Golden State's asset of choice is the trade exception received in the Jason Richardson-to-Charlotte deal. The Warriors could send a portion of that exception equal to Gooden's salary to Cleveland to get a solid, reasonably priced power forward.

But Cleveland has the upper hand. The Cavaliers are within $3 million of the expected luxury tax threshold. Signing Varejao to his qualifying offer would keep the team just under, and a contract for Sasha Pavlovic would place the team just over the threshold. Owner Dan Gilbert is apparently willing to pay a bit of luxury tax while he still has LeBron has a team on the cusp, but isn't expected to thumbs-up a giant salary step. If no other team steps in to offer Varejao big money, Cleveland can go status quo and wait til the deadline.

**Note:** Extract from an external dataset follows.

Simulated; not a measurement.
{"formula": "In2Te2S", "space_group": "C2/m", "property": "large polarons", "method": {"name": "r²SCAN+rVV10, by Fröhlich's model and Feynman's solution of it, from the band masses, the Born charges and the vibrations at Γ, with the response to a field in r²SCAN", "program": "dft", "known_error": "In our tests on six simple semiconductors and halides, the electrons' coupling lay within 20% of the value that follows from measurements in five (listed by Devreese, arXiv:cond-mat/0004497) and was half of it in CuCl (whose measured phonon we took from memory), and holes, edges of d or f bands and compounds of Pb, Bi or Po weren't tested."}, "notes": ["Spin–orbit coupling is left out. Where an edge is made of the levels of In or Te, other than s levels, it can change that carrier's mass severalfold, and the other values change with the mass.", "Masses are in electron masses, at the polar phonons' energy from each band edge, and α is the Fröhlich coupling. The model leaves out short-range forces, which can trap a carrier whatever its α.", "Here k is in the reciprocal vectors of the cell that is given.", "The remaining notes are on the crystal's structure and ground state.", "The gap in r²SCAN+rVV10 is typically 20 to 30% too narrow, by our tests.", "With spin–orbit coupling a gap in r²SCAN+rVV10 is usually too narrow, so it needn't be nearer the real one than the gap without."], "caution": "Some of these results are doubtful; see the notes after them.", "values": {"electron_frohlich_coupling": null, "electron_polaron_binding_meV": null, "electron_polaron_mass_m_e": null, "hole_frohlich_coupling": null, "hole_polaron_binding_meV": null, "hole_polaron_mass_m_e": null, "mean_longitudinal_polar_phonon_meV": null}, "structure": {"cell": {"a": 15.414, "b": 4.317, "c": 11.884, "beta": 118.47}, "sites": [["In", "4i", 0.1514, 0, 0.0056], ["In", "4i", 0.2192, 0, 0.3619], ["Te", "4i", 0.1454, 0, 0.5438], ["Te", "4i", 0.3676, 0, 0.1578], ["S", "4i", 0.0816, 0, 0.1502]], "relaxed_in": "r²SCAN+rVV10", "starting_structure": "a calculated one from the Alexandria database"}, "ground_state": {"method": "r²SCAN+rVV10", "program": "dft", "energy_above_hull_meV_per_atom": 65, "magnetic_order": "none"}, "notes_on_the_results": {"notes": ["A vibration at Γ is imaginary, at 31i cm⁻¹, so the crystal would distort. That vibration's kinetic energy is 97% S.", "ε∞ is 6.62. What follows is for the undistorted crystal, and leaves out any vibration that stays imaginary with the long wave's own field. By the others, 1/ε∞ − 1/ε₀, as a mean over directions, is 0.117. The longitudinal polar modes that screen most lie between 3 and 38 meV. One mean stands for them only roughly. Of all this, only ε∞ counts as a value.", "Electrons, at the zone-boundary point k = (1, 0, 0): the conductivity mass is 0.37, and α uses ⟨√m⟩² = 0.48. Summed over the polar modes, α is 3.86, and with a mean phonon of 7 meV the length √(ħ/2mω) is 32.9 Å. The polaron is bound by 29.7 meV, and its mass is 1.8. With the band's anisotropy, the coupling is taken to add to the polaron's mass as α = 5.40 would in a round band. By direction and band, the masses run from about 0.18 to 3.8 or more, so one mass stands for them only roughly. None of these numbers for the electrons counts as a value, since the crystal would distort.", "Holes, at Γ: the conductivity mass is 0.46, and α uses ⟨√m⟩² = 0.76. Summed over the polar modes, α is 4.66, and with a mean phonon of 7 meV the length √(ħ/2mω) is 26.2 Å. The polaron is bound by 36.5 meV, and its mass is 18. With the band's anisotropy, the coupling is taken to add to the polaron's mass as α = 8.28 would in a round band. By direction and band, the masses run from about 0.17 to 4.1 or more, so one mass stands for them only roughly. The polaron's mass is unsure, since at so strong a coupling it rises steeply with any error in α, and the carrier may trap itself. None of these numbers for the holes counts as a value, since the crystal would distort.", "With so narrow a calculated gap, ε∞ and a light band's mass can be far off, and the polarons' values with them."]}, "run_times": {"this_property": ["r²SCAN+rVV10 finite-difference Γ-point phonons with their ground state (10 atoms, 54 k-points): 77 s on 16 vCPUs (AMD EPYC).", "r²SCAN DFPT permittivity and Born charges with their ground state (10 atoms, 54 k-points, 225-point k-mesh for the density and further k-points of its own for the field's response): 2.2 min on 16 vCPUs (AMD EPYC).", "r²SCAN+rVV10 single point with band energies, 2 runs (10 atoms, 36 k-points, bands at 105 k-points): 14 s each on 16 vCPUs (AMD EPYC).", "r²SCAN+rVV10 single point with band energies, 2 runs (10 atoms, 36 k-points): 12 s (bands at 10 k-points) and 14 s (bands at 20 k-points) on 4 vCPUs (AMD EPYC).", "Together these used 64 vCPU-minutes."]}}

And there's the way Golden State can gain leverage.Golden State takes control by offering Varejao its full mid-level. Cleveland would match anything up to the midlevel, surely -- they really like Andy. But he isn't what the Warriors need; they need a four who can score in the post and rebound (e.g. Gooden). But by making the bid for Varejao, you force Cleveland to pay more than the qualifying offer to keep him, and you set the Cavalier salary situation a bit darker... forcing Danny Ferry to cut some salary. How do they cut salary? By sending something like Gooden and Damon Jones to Golden State for the full trade exception and perhaps a nominal rookie contract kid. In theory, Golden State could almost force Cleveland to trade them Gooden by offering Varejao a contract.

(Of course, I'm selfishly most interested in the next step: What does Ferry do with the newfound gap between payroll and the luxury threshold? Send the trade exception, Shannon Brown, and some package of future picks to Sacramento for Bibby, of course. Geoff Petrie doesn't really want to add crappy salary or long-term deals in trading Bibby. For this goal, there's only one thing better than expiring contracts: Trade exceptions. The Kings can then use it if they find a player they like, or they can watch it expire while getting out from under Bibby's contract two years early... all while adding assets for the rebuilding. Tell me who loses here.)